Related to that case,
Trachtenberg highlighted nonresident audit guidelines, which were
updated in December 2021. Prior to tax year 2022, New York interpreted
permanent place of abode (PPA) to mean a period exceeding 11 months.
Now, New York defines "substantially all of the year" for purposes of
PPA to mean a period exceeding 10 months, a decrease in one month.
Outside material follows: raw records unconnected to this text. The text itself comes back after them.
Computed values

In the lab, bulk ZnO (phase not stated) shows a band gap of 3.4 eV (Zn-excess phosphor). With PW91, we obtain for the (001) surface of rock-salt ZnO [Fm-3m] (14.9 Å film) a calculated band gap of 0.87 eV.
With GGA-PBE, we obtain for the P_Se defect in hexagonal WMoSe2Te2 [P-6m2, no. 187] (x_P = 12.5%) (remark: doubtful) a net spin moment of the cell of 0.000 μB and a largest spin moment on one atom of 0.000 μB.
With rigid-ion Morse (force field), we obtain for cubic Ba2ZrTiO6 [Fm-3m, no. 225] a shear modulus (Hill average) of 89.40 GPa, a Young's modulus (Hill average) of 228.1 GPa, an energy of mixing from BaZrO3 and BaTiO3 in the Pm-3m structure of -9.633 meV/atom, a Poisson's ratio (Hill average) of 0.276, a longitudinal speed of sound in a polycrystal of 6.840 km/s and a transverse speed of sound in a polycrystal of 3.805 km/s.
Calculations on PbCd5Se3S2Te [Cm] with GGA-PBEsol yield a hole mass (harmonic mean over directions) of 0.649 m_e and an energy of mixing from PbCd5Se5Te and PbCd5S5Te in the Cm structure of 5.881 meV/atom.
With GGA-PBEsol, we obtain for the neutral Li_i defect in tetragonal GeSi2N4 [I-42d, no. 122] (28-atom supercell, elemental reference states) (remark: doubtful: it includes the strain energy of another functional's geometry) a defect formation energy of 3.20 eV.
With PBE0@PBE, we obtain for the (001) facet of cubic CsO4Cl [F-43m, no. 216] (12.1 Å thick) an electron affinity of 0.68 eV.
Experimentally, Bi2Te3 (R-3m) has an ionisation energy of 5.3 eV (photoemission threshold). With DFT-LDA, we obtain for an ultrathin sheet of rhombohedral Bi2Te3 [R-3m, no. 166] (2 monolayers) an ionization potential of 5.20 eV.
Calculations on an ultrathin sheet of monoclinic AgCrP2Se6 [C2, no. 5] (1L nanosheet) with rev-vdW-DF2 yield a mean electron mass of 0.51 electron masses.
With PET-OMAD-S (machine-learned potential), we obtain for the (10-10) facet of trigonal Ti3Ta3Ru4Cu2 [P-3m1, no. 164] (11.4 Å thick) a surface energy of 2.30 J/m².
With DFT-LDA, we obtain for VNbO4 [Pmma] a net moment of 0.31 μB per atom.
With GGA-PBE, we obtain for the Sn_P defect (site 1 of 2) in monoclinic Ga2AlN2P [Cm, no. 8] (1/6 substitution) a calculated gap between filled and empty levels of 0.000 eV.
As measured, KNiF3 (Pm-3m) has an ordered moment of 2.2 μB (cubic, for Ni, 4.2 K). With SCAN, we obtain for cubic perovskite KNiF3 a largest spin moment on one atom of 1.705 μB.
With GGA-PBEsol, we obtain for the neutral V_Ti defect in C54 TiSi2 [Fddd, no. 70] (36 atoms/cell) a mean outward shift of the defect site's first shell of neighbours of -0.042 Å and a largest shift of a host atom of 0.129 Å.
With GGA-PBE, we obtain for the (0001) surface of alpha-quartz GeO2 [P3221] (7.7 Å film) an ionization potential of 8.21 eV.
With PBE0@PBE, we obtain for a (100) film of GeSiN2O (about 10 Å thick (on the ordered crystal's own axes), with P for the outermost N) an ionization potential of 6.72 eV.
With MACE-MPA-0 (machine-learned potential), we obtain for orthorhombic ScVGe4 [F222, no. 22] an energy of formation of -0.27 eV per atom.
Experimentally, VO2 (P42/mnm) has a formation enthalpy of -713 kJ/mol (tetragonal). With r²SCAN, we obtain for rutile VO2 [P42/mnm, no. 136] (remark: doubtful: it includes the strain energy of another functional's geometry) an energy of formation of -2.55 eV per atom.
With TPSS, we obtain for the neutral Ge_i defect in rhombohedral Mg2TiGeO6 [R3, no. 146] (40-atom supercell, elemental reference states) (remark: doubtful: it includes the strain energy of another functional's geometry) a defect formation energy of 5.87 eV.
With WC, we obtain for the (11-20) facet of trigonal Si3GeSn2 [P3m1, no. 156] (H-terminated 6.1 Å slab) an electron affinity of 3.27 eV.
Calculations on the (110) surface of CdZnTe2 [I-42d] (11.1 Å film) with PET-OMat-S (machine-learned potential) yield a surface energy of 0.22 J/m².
Calculations on rhombohedral MgCuO3 [R-3, no. 148] with r²SCAN yield a volume of 9.7 Å³ per atom.
With optB88-vdW, we obtain for the (11-20) facet of trigonal CSi3 [P3m1, no. 156] (10.1 Å thick) a calculated band gap of 0.00 eV.
In the lab, SrSi2 (I41/amd) shows a formation enthalpy of -120.9 kJ/mol (298 K, Knudsen effusion mass spectrometry and weight loss). With revTPSS, we obtain for cubic SrSi2 [P4332, no. 212] (remark: doubtful: it includes the strain energy of another functional's geometry) an energy of formation of -0.44 eV per atom.
Experimentally, NaTaO3 (Pnma) has a density of 7.127 g/cm³ (single crystal). With GGA-PBE, we obtain for NaTaO3 [Cmcm] a lattice constant a of 7.182 Å, a lattice constant b of 8.342 Å, a lattice constant c of 5.734 Å, a density of 4.871 g/cm³, a mean distance to the nearest neighbour of 1.977 Å and a shortest distance between two atoms of 1.799 Å.
With rSCAN, we obtain for the (001) facet of tetragonal Li2PtF6 [P42/mnm, no. 136] (18.3 Å thick) an electron affinity of 4.68 eV.
Calculations on the Zn_Ga defect in CuAu-ordered Ga2SbAs [P-4m2, no. 115] (1/16 substitution) with GGA-PBE (remark: doubtful) yield a substitution energy of 0.34 eV.
With r²SCAN, we obtain for the (100) facet of tetragonal CaHfO2Te [I4mm, no. 107] (3.8 Å thick) an ionization potential of 4.53 eV.
Calculations on a (010) film of FeNiB (about 8 Å thick ({100} on the underlying tetragonal axes)) with GGA-PBE yield a calculated band gap of 0.00 eV.
With GGA-PBEsol, we obtain for the (11-20) facet of hexagonal Ca4Sb2Se [P-6m2, no. 187] (12.4 Å thick) an ionization potential of 3.65 eV.
With GGA-PBEsol, we obtain for the (100) facet of tetragonal MoO2 (6.9 Å thick) a mean distance to the nearest neighbour of 1.918 Å, a distance between the film's outermost nuclei of 6.586 Å and a shortest distance between two atoms of 1.874 Å.
Calculations on the neutral V_Ga defect (next to 3 N) in trigonal Ga4N2PAs [P3m1, no. 156] (32 atoms/cell) with PBE+D3(BJ) yield a density of states within about 0.4 eV of the Fermi level of 0.229 states/eV per atom.
With PBE+D3, we obtain for monoclinic CaMg3Cl8 [C2/m, no. 12] (remark: doubtful: it includes the strain energy of another functional's geometry) an energy of mixing from MgCl2 and CaCl2 in the P-3m1 structure of 20.01 meV/atom.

Crystal; Symmetry; System; Theory; Remark; Result
O diffusion along the coincidence interface of Rh(111) with O-terminated α-quartz SiO2(0001); -; matched at 13:4 surface cells, rotated by 13.9°, SiO2 strained by -1.5% and -1.5%; DFT (PBEsol); "the same calculation in r2SCAN missed its lab check; an idealized interface"; segregation energy referenced to the solute's lowest-energy site in bulk Rh (negative values favor segregation) -2.29 eV
CH2NCC adsorbed on Ni/Si-terminated NiSi(111); -; -; rev-vdW-DF2; -; "q_Bader(ads) -2.79 e; work-function difference between the surface with and without the adsorbate, one adsorbate per 1.16 nm² -0.25 eV; largest harmonic frequency of the adsorbed species 3045 cm⁻¹"
bare Ru(0001) surface; -; "reaction Ta(NMe2)5 → C10H29N5Ta* + H* (by C-H scission; Ta(NMe2)5 = pentakis(dimethylamido)tantalum) at a full inhibitor layer of aniline (bound by aniline → C6H6N* + ½ H2; 1.9 per nm²), surface cell area 1.57 nm², p = 10 Pa"; transition-state theory on rev-vdW-DF2//r2SCAN+rVV10; "not checked against measurements; with estimated vibrations"; "Arrhenius activation energy at 250 °C, relative to the adsorbed state 0.53 eV; log10(k/s⁻¹) from the adsorbed state at 250 °C 4.4; log10 of the probability of reaction per gas-surface collision at 250 °C -7.5"
gaseous YCp2(SiH3); -; -; PBE0-D3(BJ); -; "smallest Y-C interatomic distance, central atom to ligand 2.606 Å; longest Y–C distance from central atom to ligand 2.618 Å; R(Y-Si), central atom-ligand 2.911 Å; intrinsic atomic orbital charge on the central Y 1.20 e; q_Bader(Y), central atom 1.90 e"
Nb; -; niobium-vacancy-assisted migration of niobium-site molybdenum, path: the lowest for long-range travel; DFT (PBEsol); "a rival form or path lies close; an unconfirmed saddle; this method missed its lab check"; activation volume for migration (positive when the barrier increases with pressure) 0.2 Å^3
bare Cu(111) surface; -; "reaction [C6H13S]* + HfCl4 → Cl* + [C6H13S]HfCl3 at a full inhibitor layer of hexanethiol (bound by HexSH → C6H13S* + ½ H2; 6.1 per nm²), surface cell area 1.48 nm², p = 10 Pa"; transition-state theory on optB88-vdW//r2SCAN+rVV10; "not checked against measurements; from a constrained structure, not a true saddle; with estimated vibrations"; log10(k/s⁻¹) from the adsorbed state at 250 °C -23.3
gas-phase dissociative ionization e⁻ + triaz → CH3CHNNNCH(CH3)2⁺ + CH3 + 2 e⁻; -; parent molecule: the neutral radical of the 1,3-diisopropyltriazenido ligand; B2GP-PLYP-D3(BJ)//ωB97X-D3(BJ); not checked against measurements; reaction threshold energy from thermochemistry at 0 K 8.94 eV
CH2CCHCH(ads) → CH2CCHC(ads) + H(ads) on the Ir(111) surface; -; -; harmonic transition-state theory on r2SCAN+rVV10//rev-vdW-DF2; the same calculation in rev-vdW-DF2 missed its lab check on barriers; "decadic logarithm of the forward rate coefficient in s⁻¹ at 200 °C 9.3; decadic logarithm of the forward rate coefficient in s⁻¹ at 300 °C 10.0; decadic logarithm of the forward rate coefficient in s⁻¹ at 400 °C 10.4; lg(k_rev/s⁻¹) at 300 °C, site-normalised, unit coverages 8.7"
amorphous Al2O3 with 7.2 OH/nm²; -; reaction Hf(NEtMe)4 → Hf(NEtMe)3* + NEtMe* (Hf(NEtMe)4 = tetrakis(ethylmethylamido)hafnium), cell footprint 2.22 nm²; rev-vdW-DF2//r2SCAN+rVV10; "not checked against measurements; one patch of a glass that a learned potential made; the slab has a lower form"; energy change from isolated reactants to adsorbed products, surface annealed -1.27 eV
TaN; P-6m2, #187; WC-type, equibiaxial tensile strain in the (10-10) plane, relaxed along the plane normal; DFT (PBEsol); not checked against measurements; "first-peak true stress of the perfect crystal in biaxial tension 59.1 GPa; biaxial ε_eng at σ_peak 16 %"
interstitial H near the interface of SiO2 on Si0.75Ge0.25(110) strained to Si; -; 5.2 Å from interface 2 in a-SiO2, bonded to 1 O for q = +1 and to 1 Si for q = -1; HISS; "one site in one model; one charge is only metastable; the same calculation in HSE06 missed its lab check"; "+1/0 trap level above the Si0.75Ge0.25 valence band edge 1.63 eV; +1/-1 trap level above the Si0.75Ge0.25 valence band edge 1.17 eV"
single Ni-for-Al substitution 4.9 Å under the mixed Al–Sc termination of Al3Sc(111); -; -; RPBE on rescaled rev-vdW-DF2 geometries; the same calculation in rev-vdW-DF2 missed its lab check on pure metals; E_f(Ni_Al) referenced to solid Al and FM bulk Ni -0.03 eV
At the r²SCAN level, AlInMnS<sub>4</sub> [#74] shows a quadrupole coupling size (In) of 37.8 MHz, a highest NQR line (In) of 5.90 MHz, a field gradient Vzz (Al) of -0.77 ×10²¹ V/m², a field gradient's asymmetry (Al) of 0.84, a quadrupole coupling size (Al) of 2.73 MHz and a highest NQR line (Al) of 0.741 MHz.
At the r²SCAN level, Mn<sub>2</sub>HfSi<sub>2</sub> [#139] shows a quadrupole coupling size (Mn) of 25.9 MHz, a highest NQR line (Mn) of 7.76 MHz, a field gradient Vzz (Si) of 0.39 ×10²¹ V/m² and a field gradient's asymmetry (Si) of 0.00.
At the r²SCAN level, diniobium nitride [#58] shows a quadrupole coupling size (N) of 0.058 MHz and a highest NQR line (N) of 0.045 MHz.
According to r2SCAN+rVV10, trigonal GST has a quadrupole coupling size (Sb) of 37.6 MHz and a highest NQR line (Sb) of 11.3 MHz.
According to r²SCAN, Zr2Zn2InGa [P-6m2] has a quadrupole coupling size (In) of 148 MHz, a highest NQR line (In) of 24.6 MHz, a field gradient Vzz (Ga) of 4.25 ×10²¹ V/m², a field gradient's asymmetry (Ga) of 0.00, a quadrupole coupling size (Ga) of 17.6 MHz and a highest NQR line (Ga) of 8.79 MHz.
According to r2SCAN+rVV10, InAuSb<sub>2</sub> [#10] has a quadrupole coupling size (Sb) of 100 MHz and a highest NQR line (Sb) of 27.0 MHz.
According to r²SCAN, WMgSrBaO<sub>6</sub> [#216] has a quadrupole coupling size (O) of 0.593 MHz and a highest NQR line (O) of 0.158 MHz.
At the r²SCAN level, Ta2OsB2 [P4/mnc] shows a quadrupole coupling size (B) of 0.342 MHz and a highest NQR line (B) of 0.172 MHz.
At the r2SCAN+rVV10 level, C13H16ClN3O2S [P-1] shows a quadrupole coupling size (Cl) of 67.9 MHz and a highest NQR line (Cl) of 34.0 MHz.
At the r2SCAN+rVV10 level, BaSr2Al2Sb4 [C2/m] shows a quadrupole coupling size (Sr) of 13.6 MHz, a highest NQR line (Sr) of 2.24 MHz, a field gradient Vzz (Al) of -1.18 ×10²¹ V/m², a field gradient's asymmetry (Al) of 0.10, a quadrupole coupling size (Al) of 4.18 MHz and a highest NQR line (Al) of 1.25 MHz.
According to r²SCAN, RhMn<sub>2</sub>Cr [#123] has a quadrupole coupling size (Mn) of 30.0 MHz, a highest NQR line (Mn) of 8.46 MHz, a field gradient Vzz (Rh) of 1.04 ×10²¹ V/m² and a field gradient's asymmetry (Rh) of 0.00.
At the r2SCAN+U level, SnCrLaO<sub>6</sub> [#163] shows a quadrupole coupling size (O) of 2.32 MHz and a highest NQR line (O) of 0.619 MHz.
At the r²SCAN level, Al<sub>2</sub>Ni<sub>6</sub>Dy<sub>3</sub> [#229] shows a quadrupole coupling size (Al) of 7.22 MHz and a highest NQR line (Al) of 2.17 MHz.
According to r²SCAN, CrScK<sub>2</sub>S<sub>4</sub> [#10] has a quadrupole coupling size (Cr) of 2.53 MHz and a highest NQR line (Cr) of 1.29 MHz.
According to r²SCAN, CuPdTi<sub>2</sub> [#123] has a quadrupole coupling size (Pd) of 58.1 MHz, a highest NQR line (Pd) of 17.4 MHz, a field gradient Vzz (Cu) of -2.19 ×10²¹ V/m², a field gradient's asymmetry (Cu) of 0.00, a quadrupole coupling size (Cu) of 11.7 MHz and a highest NQR line (Cu) of 5.84 MHz.
According to r2SCAN+rVV10, CsLi2ICl2 [P21/m] has a quadrupole coupling size (Li) of 0.126 MHz, a highest NQR line (Li) of 0.070 MHz, a field gradient Vzz (I) of 1.48 ×10²¹ V/m², a field gradient's asymmetry (I) of 0.56, a quadrupole coupling size (I) of 24.7 MHz and a highest NQR line (I) of 7.03 MHz.
At the r²SCAN level, Zn<sub>3</sub>Ir<sub>2</sub>Zr<sub>3</sub> [#189] shows a quadrupole coupling size (Zn) of 11.7 MHz and a highest NQR line (Zn) of 3.11 MHz.
According to r²SCAN, BaMn2P2 [I4/mmm] has a quadrupole coupling size (Mn) of 23.0 MHz, a highest NQR line (Mn) of 6.90 MHz, a field gradient Vzz (P) of -0.71 ×10²¹ V/m² and a field gradient's asymmetry (P) of 0.00.
According to r²SCAN, SnMnMo<sub>2</sub>N [#123] has a quadrupole coupling size (N) of 0.585 MHz and a highest NQR line (N) of 0.438 MHz.
According to r2SCAN+rVV10, Zr3GeTe3 [I4132] has a quadrupole coupling size (Ge) of 1.51 MHz, a highest NQR line (Ge) of 0.251 MHz, a field gradient Vzz (Te) of 7.64 ×10²¹ V/m² and a field gradient's asymmetry (Te) of 0.01.
At the r²SCAN level, Al<sub>2</sub>Zn<sub>15</sub>Zr<sub>2</sub> [#166] shows a quadrupole coupling size (Al) of 6.66 MHz and a highest NQR line (Al) of 2.00 MHz.
According to r2SCAN+rVV10, C10H6BrN3S [P-1] has a quadrupole coupling size (Br) of 595 MHz and a highest NQR line (Br) of 298 MHz.
At the r2SCAN+U level, FeBiCa<sub>2</sub>O<sub>6</sub> [#12] shows a quadrupole coupling size (Bi) of 43.3 MHz, a highest NQR line (Bi) of 6.83 MHz, a field gradient Vzz (Fe) of 1.64 ×10²¹ V/m² and a field gradient's asymmetry (Fe) of 0.56.
At the r²SCAN level, Pt2Mo-type Ni<sub>2</sub>V shows a quadrupole coupling size (Ni) of 7.32 MHz and a highest NQR line (Ni) of 3.71 MHz.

Computed values

According to r2SCAN, the (100) face of SrRhNiSb2 (P4/nmm, No. 129) (6.7 Å thin film) has a surface energy γ of 0.8 J/m².

According to r2SCAN, the (11-20) face of NaScS2 (R-3m, No. 166) (7.4 Å thin film) has an IP of 5.4 eV.

At the PBEsol level, a silicon-for-gallium substitution (Si_{Ga}) (next to 4 N) in Ga3AlN3As (Cm, No. 8) (16.7% Si doping) shows an electronic density of states near the Fermi level (within about 0.4 eV) of 0.087 states/eV per atom.

According to v2-sregTM, the (11-20) face of YPtP (P-6m2, No. 187) (6.1 Å thin film) has an electronic density of states near the Fermi level (within about 0.2 eV) of 0.379 states/eV per atom.

At the PBEsol level, ZrV3N4 (Pm-3m, No. 221) shows a volume per atom of 9 Å³/atom.

According to N12, Na3PS4 (Pmn21, No. 31) has an onset of the high-absorption region (α ≥ 10/μm) of 4.155 eV, a reflectance at 589 nm of 11.72 %, an index of refraction n for 589 nm light of 2.041, an extinction coefficient κ (λ = 589 nm) of 0.000, an index of refraction n for 193 nm light of 1.885 and an extinction coefficient κ (λ = 193 nm) of 0.866.

According to MACE-MPA-0 (machine-learned potential), Nb6TaMo4Ti (Immm) has a speed of sound (shear waves, polycrystal) of 2.087 km/s and a θ_D from elastic constants of 273.4 K.

According to r2SCAN+rVV10, a lead-for-antimony substitution (Pb_{Sb}) in Sn2Sb2STe4 (P-3m1, No. 164) (1 in every 8 substituted) has a cell parameter a of 4.279 Å, a lattice parameter c of 17.30 Å, a mean distance between the dopant and its 6 nearest neighbours of 3.182 Å and a lattice volume change on a per-atom basis of -0.434 %.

Zal Kumar, a state and local tax partner at law firm Mayer Brown, followed Trachtenberg with a presentation on New York City tax updates.
Starting
with discussion of some legislative changes for New York business
taxes, he cited a bill signed into law by Gov, Hochul at the end of
August. The new law “relates to certain grants as taxable income, the imposition
of the business corporation tax, the credit of certain overpayments of
tax, the disclosure of owners of LLCs, and the city pass-through entity
tax,” according to the text of the bill, L. 2022, S9454 (c.555). The
importance of the bill, as Kumar saw it, is that partnerships that are “deriving receipts
from activity within the city” may create a nexus for their corporate
partners, creating a conflict with positions New York City is taking on
audit.
He also highlighted a change in the real property
transfer tax that treats the exchange of real estate as two taxable
events, and a change in the commercial rent tax that allows a subtenant to
deduct co-working membership fees if the occupancy exceeds the de minimus threshold of 14 days a year.
Kumar
urged the attendees to pay attention to two pending issues: New York
City apportionment of partnership income for corporate partners, and
realtors experiencing limits under the False Claims Act.
Also during the session, Chaim Kofinas, director at Katz Sapper & Miller, presented New Jersey tax updates, and Luke T. Tashijian, an attorney and partner at Whitman Breed Abbott & Morgan LLC, presented Connecticut tax updates.